While it’s clear there are a lot of unknowns at this point in the session, here’s what is known:
- The pot of money: There’s $442.1 million in capital outlay money from bonds backed by state severance tax revenue, although $79.6 million of it is already earmarked, according to the LFC. The amount available from general obligation bonds is $198.9 million, and legislators could also authorize funding from other state funds or the general fund.
- Love of fractions: Governors and legislators may not be mathematics majors, but they love to divide these sums of money into fractions. The overall pot will be divvied up into three portions: the House will decide how to allocate one, the Senate another and the governor still another. They also decide what percentage of the money goes to statewide projects. The Senate majority leader said the different sides were “close” to settling on the split, but declined to divulge a number.
- To each his or her own: The House and Senate portions are then further divvied up among all 112 members, and legislators each get a portion of money for projects of their choosing. That number varies. In lean budget years it can be small or even nonexistent, while last year each senator got around $3.5 million.
- Whittling it down: Just because a lawmaker signs a form doesn’t mean a project will get funded. After Sunday, a giant spreadsheet will be created with a list of all the projects on the signed forms. Then, when members know their allotments, each one decides which projects they actually want to fund, usually in consortium with other members from their geographic areas — although with no public hearings or debate. They rule out many. By Friday, Wirth alone had already received requests for $69 million in projects.
- The final bill: All the projects chosen by lawmakers and the governor are listed in the final legislation, which is then voted on. Total amounts vary greatly. In 2019, the final bill included $900 million in projects while the year before it was $180 million. But to the frustration of taxpayers, the public can’t tell who selected which projects.
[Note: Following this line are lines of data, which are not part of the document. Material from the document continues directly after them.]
Properties predicted by machine learning for materials that may not exist:

With ML-DFT-r2SCAN, we obtain for Cs5AuSn4 (R-3, rhombohedral) a compression modulus of 11.1 GPa.

Calculations on bilayer Al2Te3 with ML-r²SCAN+rVV10 (remark: this method failed a lab check) yield a work of adhesion (W_ad) of 0.221 J m⁻².

With ML-r²SCAN+rVV10, we obtain for a dilute Mn solute in Sb (R-3m) a solution energy relative to the elemental solute of 0.63 eV.

With ML-r²SCAN+rVV10, we obtain for the (0001) surface of Ba3As4O12Cl2 (R-3) an IP of 7.28 eV.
Formula, Symmetry, Functional, Charge-current spin polarization Pj [%]
hexagonal Zr4CuGaC2, P-6m2, ML-r2SCAN, 4
tetragonal Zr5Mn2Ba, I4/mcm, ML-r2SCAN, 12
hexagonal Sc2Mn3Ir, P63/mmc, ML-r2SCAN, 9
MoY2Ni, P4/mmm, ML-r2SCAN, 2
orthorhombic HfCu6Zn6, Immm, ML-r2SCAN, 1
orthorhombic La7Ir2As2, Imm2, ML-r2SCAN, 5
monoclinic Co4Pd, C2/c, ML-r2SCAN+rVV10, 66
orthorhombic ZrCrAl2, Amm2, ML-r2SCAN, -4
tetragonal TiMnFe2Os2W2C4, I4/mmm, ML-r2SCAN, -6
orthorhombic ScVMn, Imma, ML-r2SCAN, 15
trigonal Hf3GaFe5Co15, P-3m1, ML-r2SCAN, 68
monoclinic Fe2V8As, C2/m, ML-r2SCAN, -4
Nb2Ni4Ir18Ru9, P3, ML-r2SCAN, -4
Ti5MoFe4, P4/mmm, ML-r2SCAN, -3
orthorhombic Ta3Co5, Amm2, ML-r2SCAN, 20
Ni7AgPt3, P1, ML-r2SCAN, 56
trigonal HfV6ZnCo5Ni18, P312, ML-r2SCAN, 10
tetragonal SrReON2, I-4m2, ML-r2SCAN, 9
cubic CuPt4Se8, F-43m, ML-r2SCAN, 27
orthorhombic CaMgSc2Mn2In2, Fmmm, ML-r2SCAN+rVV10, 25
monoclinic Sc5CoPd4, C2/c, ML-r2SCAN, 24
orthorhombic Sc26Al2In6Ir3Ru2, Immm, ML-r2SCAN, 0
hexagonal MgZn11CuPd11, P-62m, ML-r2SCAN, 21
tetragonal Ta4Cr3Al, P4/mmm, ML-r2SCAN, -20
ML-r2SCAN predicts that Al with Ir in solid solution (800 K) has a Gibbs free energy of grain boundary segregation of -0.62 eV.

Surrogate-model predictions for materials that may not exist (not simulated directly)

Calculations on rhombohedral Ba2AmSbO6 (space group R-3) with ML-r2SCAN meta-GGA yield an average volume per atom of 15.5 Å^3/atom.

# Machine-learning estimates for possibly hypothetical materials (not first-principles results)

Calculations on Mn$_{7}$Be$_{8}$NbZn$_{7}$Pd [Pmc2$_{1}$] with ML-PBEsol yield an electronic density of states at the Fermi level N(E$_{F}$) of 0.48 per eV per atom.

Calculations on Tl$_{2}$Zr$_{2}$TaSi$_{5}$ [P4/nmm] with ML-r2SCAN yield an electronic density of states at the Fermi level N(E$_{F}$) of 0.31 per eV per atom.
Estimates, from a fitted model

# ML-estimated enthalpy of formation [eV/atom]; ML-estimated Debye temperature Θ_D [K]
CoGe<sub>3</sub> -0.11 390
Pt2Zn -0.40 270
Mg<sub>5</sub>CuS<sub>6</sub> -1.5 460
ReC4O4 -0.66 230
PTaO -1.8 420
Sc<sub>4</sub>C<sub>3</sub> -0.73 580
Rb<sub>2</sub>I<sub>4</sub>Pd -1.1 110
La7Mn3 -0.03 150
Mg<sub>3</sub>P (space group #185) -0.44 440
La<sub>6</sub>Gd<sub>2</sub>Te<sub>7</sub>O<sub>29</sub> -2.5 350
LuPd<sub>5</sub> -0.51 280
HfSnO<sub>3</sub> -2.8 270
Ga<sub>1.3</sub>In<sub>0.7</sub>O<sub>3</sub> -2.1 500
SrMo2 (space group Fd-3m) 0.28 230
K<sub>4</sub>As<sub>2</sub>O<sub>7</sub> -1.9 280
Al<sub>2</sub>FeF<sub>8</sub> -3.5 540
Be3As2 -0.28 500
Ge2Br2O -0.9 160
Mg<sub>3</sub>TeS<sub>6</sub> -1.0 320
Tl<sub>2</sub>Cr<sub>4</sub>Fe<sub>5</sub>S<sub>12</sub> -0.71 280
HSc(SiS3)2 -1.1 280
TbY<sub>3</sub>O<sub>6</sub> (space group #5) -3.9 450
Ba<sub>0.25</sub>Ca<sub>0.75</sub>F<sub>2</sub> -4.2 420
manganese dihydride (MnH2) -0.12 530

ML-r²SCAN predicts that cobalt dissolved at low concentration in Ru (No. 194) has a solution enthalpy referenced to the pure solute element of 0.6 eV.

ML estimates for known or invented materials (not first-principles results)

crystal & method & remark & work of separation [J/m^2] \\
\hline
B1 KI(100) with a rhombohedral MgCN₂(112̄0) overlayer & ML-r2SCAN+rVV10 & this method failed a lab check & 0.32 \\
monoclinic Ba₂ZnO₃(001) with a tetragonal Bi₂OS₂(001) overlayer & ML-r2SCAN+rVV10 & this method failed a lab check & 0.75 \\
cubic CrN(100) with a cubic TaN(100) overlayer & ML-r2SCAN+rVV10 & this method failed a lab check & 3.40 \\
tetragonal Ba₃In₂O₆(001) with a cubic ZrRu(100) overlayer & ML-r2SCAN+rVV10 & this method failed a lab check & 2.26 \\
P63/mmc TaS2(0001) on Pnma PtSi(101) & ML-r2SCAN+rVV10 & this method failed a lab check & 1.19 \\
hexagonal CaAgP(101̄0) with an orthorhombic Sc₂Te₃(001) overlayer & ML-r2SCAN+rVV10 & this method failed a lab check & 1.12 \\
α-W(110) with a tetragonal MgH₂(110) overlayer, coincidence cell 3 & ML-r2SCAN+rVV10 & this method failed a lab check & 2.26 \\
hexagonal InN(112̄0) with a CsCl-type ThTe(110) overlayer & ML-r2SCAN+rVV10 & this method failed a lab check & 2.28 \\
cubic Si(100) with an orthorhombic Pd₃Te₂(010) overlayer & ML-r2SCAN+rVV10 & this method failed a lab check & 2.46 \\
cubic Ar(100) with an orthorhombic BaPd(010) overlayer & ML-r2SCAN+rVV10 & this method failed a lab check & 0.12 \\
tetragonal PtS(112) with a cubic NbN(100) overlayer & ML-r2SCAN+rVV10 & this method failed a lab check & 1.87 \\
Fm-3m CaF2(111) on I41/a CaMoO4(001) & ML-r2SCAN+rVV10 & this method failed a lab check & 0.90 \\
I4/m Nb5Te4(100) on Pnma Sb2S3(100) & ML-r2SCAN+rVV10 & this method failed a lab check & 0.19 \\
Pm-3m AuZn(110) on Cmcm ScSe2(021) & ML-r2SCAN+rVV10 & this method failed a lab check & 1.02 \\
tetragonal CuInS₂(101) with a kesterite Cu₂ZnSnS₄(100) overlayer, coincidence cell 2 & ML-r2SCAN+rVV10 & this method failed a lab check & 1.08 \\
Fm-3m NaI(100) on Pmn21 Ag3PS4(100), fit 2 & ML-r2SCAN+rVV10 & this method failed a lab check & 0.33 \\
tetragonal MoO₂(101) with a tetragonal Ga₂AsP(100) [zincblende (110)] overlayer & ML-r2SCAN+rVV10 & this method failed a lab check & 1.18 \\
tetragonal NaMgAs(101) with a fcc Pb(110) overlayer, coincidence cell 3 & ML-r2SCAN+rVV10 & this method failed a lab check & 0.59 \\
cubic ScF₃(110) with an α-Ta(110) overlayer & ML-r2SCAN+rVV10 & this method failed a lab check & 1.23 \\
tetragonal CoPt(001) with a cubic CdSe(110) overlayer & ML-r2SCAN+rVV10 & this method failed a lab check & 1.95 \\
P63/mmc Ru(0001) on Pbcn MgNb2O6(100) & ML-r2SCAN+rVV10 & this method failed a lab check & 1.09 \\
orthorhombic BaSi₂O₅(100) with an α-Ta(100) overlayer & ML-r2SCAN+rVV10 & this method failed a lab check & 0.65 \\
monoclinic SrSiO₃(101̄) with a trigonal SrMg₂Sb₂(0001) overlayer & ML-r2SCAN+rVV10 & this method failed a lab check & 0.72 \\
P6/mmm HfB2(0001) on P-3m1 PtSe2(0001) & ML-r2SCAN+rVV10 & this method failed a lab check & 2.69 \\
spinel Co₃O₄(100) with a cation-ordered rock-salt Li₃NbO₄(100) overlayer & ML-r2SCAN+rVV10 & this method failed a lab check & 1.43 \\
cubic PbSe(110) with a fcc Au(110) overlayer & ML-r2SCAN+rVV10 & this method failed a lab check & 1.20 \\
rhombohedral Bi₂GeTe₄(0001) with a bcc V(100) overlayer & ML-r2SCAN+rVV10 & this method failed a lab check & 2.45 \\
cubic TiN(100) with a rhombohedral RbLuSe₂(101̄4) overlayer & ML-r2SCAN+rVV10 & this method failed a lab check & 0.71 \\
P63/mmc V2AlC(0001) on I-42d AgInS2(110) & ML-r2SCAN+rVV10 & this method failed a lab check & 3.04 \\
Pa-3 MgSe2(100) on I4/mmm Ba2ZnN2(001) & ML-r2SCAN+rVV10 & this method failed a lab check & 0.71 \\
tetragonal CuInSe₂(110) with an orthorhombic Y₃TaO₇(100) overlayer & ML-r2SCAN+rVV10 & this method failed a lab check & 0.95 \\
tetragonal KAgO(101) with a tetragonal TaO₂(100) overlayer & ML-r2SCAN+rVV10 & this method failed a lab check & 0.76 \\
{"formula": "SnTi₂O₆", "sg": "C2/c", "case": "Mg at an interstitial site", "xc": "an ML model of the study of a defect (r2SCAN, against HSE06's band edges)", "remark": "further charges may be stable", "defect's formation energy in mid-gap, under the growth that favours it [eV]": -1.02}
crystal, space group, theory, remark, result
ZnNaP3O9, "Pbcm, no. 57", ML-r²SCAN, -, band gap pressure coefficient 41 meV/GPa
Au2SrO2, "I41/amd, no. 141", ML-r²SCAN+rVV10, -, in-plane (ab) electron effective mass 0.42 m_0
CaSr2Si2O7, "P-421m, no. 113", ML-r²SCAN shifted to the HSE06 gap, -, direct contribution to the absorption coefficient at 589 nm 0.0 per μm
RuCu8As7O32, "Cmm2, no. 35", ML-r²SCAN+U+rVV10, -, energy of the lowest non-ferromagnetic order relative to the ferromagnetic state -8 meV per magnetic atom
Cu5Pd2Si, "Pbam, no. 55", ML-r²SCAN, -, spectral position of the reflectivity minimum 476 nm
Be2SrAs2, "R3m, no. 160", ML-r²SCAN, -, predicted aV (lowest direct gap) 0.59 eV
CaSbPO6, P-31c, ML-r²SCAN, -, elastic anisotropy (universal index) 1.12
Zr3U2CdGa6O22, Pa-3, ML-r²SCAN, -, D_calc 6.63 g/cc
AuPd2Ga5Mg3Ca, "R-3m, no. 166", ML-r²SCAN, -, solar absorptance of an opaque sample 31.5 %
Pd6In2Al9Mg2La, "P3m1, no. 156", ML-r²SCAN, -, imaginary part of the interband dielectric function at 0.5 eV 79
ScRh5, Ibam, ML-r²SCAN, -, maximum ρλ over the transport axes 11.7 ×10⁻¹⁶ Ω m²
GaIr2La6, "Immm, no. 71", ML-r²SCAN, -, maximum ρλ over the transport axes 39.0 ×10⁻¹⁶ Ω m²
Fe12Mo7Hf, "Cm, no. 8", ML-r²SCAN, -, D_calc 9.5 g/cc
Al4MgSiP6, "Cm, no. 8", ML-r²SCAN shifted to the HSE06 gap, -, optical birefringence at 589 nm 0.028
Ga2TlRbCl8, "R-3, no. 148", ML-r²SCAN+rVV10, -, electron effective mass along c 0.85 m_0
PtSe2, P-3m1, ML-r²SCAN+rVV10, -, "ωp,max 1.63 eV"
CdAgSb, "C2/m, no. 12", ML-r²SCAN, -, hyperbolic spectral bandwidth Δ(ħω) 0.000 eV
ZnCa2P2, "Ibam, no. 72", ML-r²SCAN with spin–orbit coupling, -, linear-in-k valence-band spin-splitting parameter 0.0000 eV Å
Cu3NbCeLa5, "R3m, no. 160", ML-r²SCAN, -, unscreened Drude ħω_p 2.41 eV
Pt6Au2Ge, "C2/m, no. 12", ML-r²SCAN, -, imaginary part of the interband dielectric function at 5 eV 6.38
C6H5O3Nb, "P21, no. 4", ML-r²SCAN+rVV10, -, predicted minimum direct band gap 3.14 eV
SnSb4Te7, "P-3m1, no. 164", ML-r²SCAN+rVV10 shifted to the HSE06 gap, -, long-wavelength refractive index 5.58
"P-3m1 PtSe2(0001) on Pnma Ca3AsN(100), fit 4", -, ML-r²SCAN+rVV10 with HSE06 band edges, this method failed a lab check, p-type Schottky barrier height 0.04 eV
Al2AgCu4Fe, "P4/mmm, no. 123", ML-r²SCAN, -, imaginary part of the interband dielectric function at 1 eV 28.3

The process is, of course, influenced by politics. After all, this is an election year and legislators are hoping to deliver desired projects to their districts. They’re negotiating with the governor for a larger piece of the pie than they got last year, said Senate President Pro Tem Mary Kay Papen.
“I’ve been fighting because we’re all running,” said Papen, D-Las Cruces, referring to lawmakers’ reelection efforts. “Last year, we gave her a very large piece, which we all wanted to do and we did do. And we’re hoping this year that the legislators will be able to take home some very good capital outlay to their communities.”
Outside observers like Santa Fe-based Think New Mexico say the whole kitchen sink needs to be reformed.
“Unfortunately, the current process is too rushed and too secretive, and that results in a lack of coordination among the Governor’s Office, legislators, and local officials about which projects are the most urgently needed and how to fully fund them,” said Fred Nathan, the think tank’s executive director. “Consequently, some legislators feel that they don’t have enough time or information about what the governor is funding and local governments feel the same way about what legislators are funding.”
While elected officials have paid much lip service to the idea of reform over the years, efforts have fallen short. Last year, the Senate voted down a bill requiring the public disclosure of how legislators and the governor divvy up their capital outlay allocations. This year, Lujan Grisham did not put Rue and McQueen’s renewed effort on her agenda, Rue said. And those bills didn’t include reforming other parts of the process.
“This isn’t our money,” Rue said. “For us to refuse to disclose how we’re using taxpayer money is absurd.”
But Rue said he and McQueen, D-Galisteo, won’t give up if they’re reelected.
“If I come back,” he said, “then I will pick up where we left off.”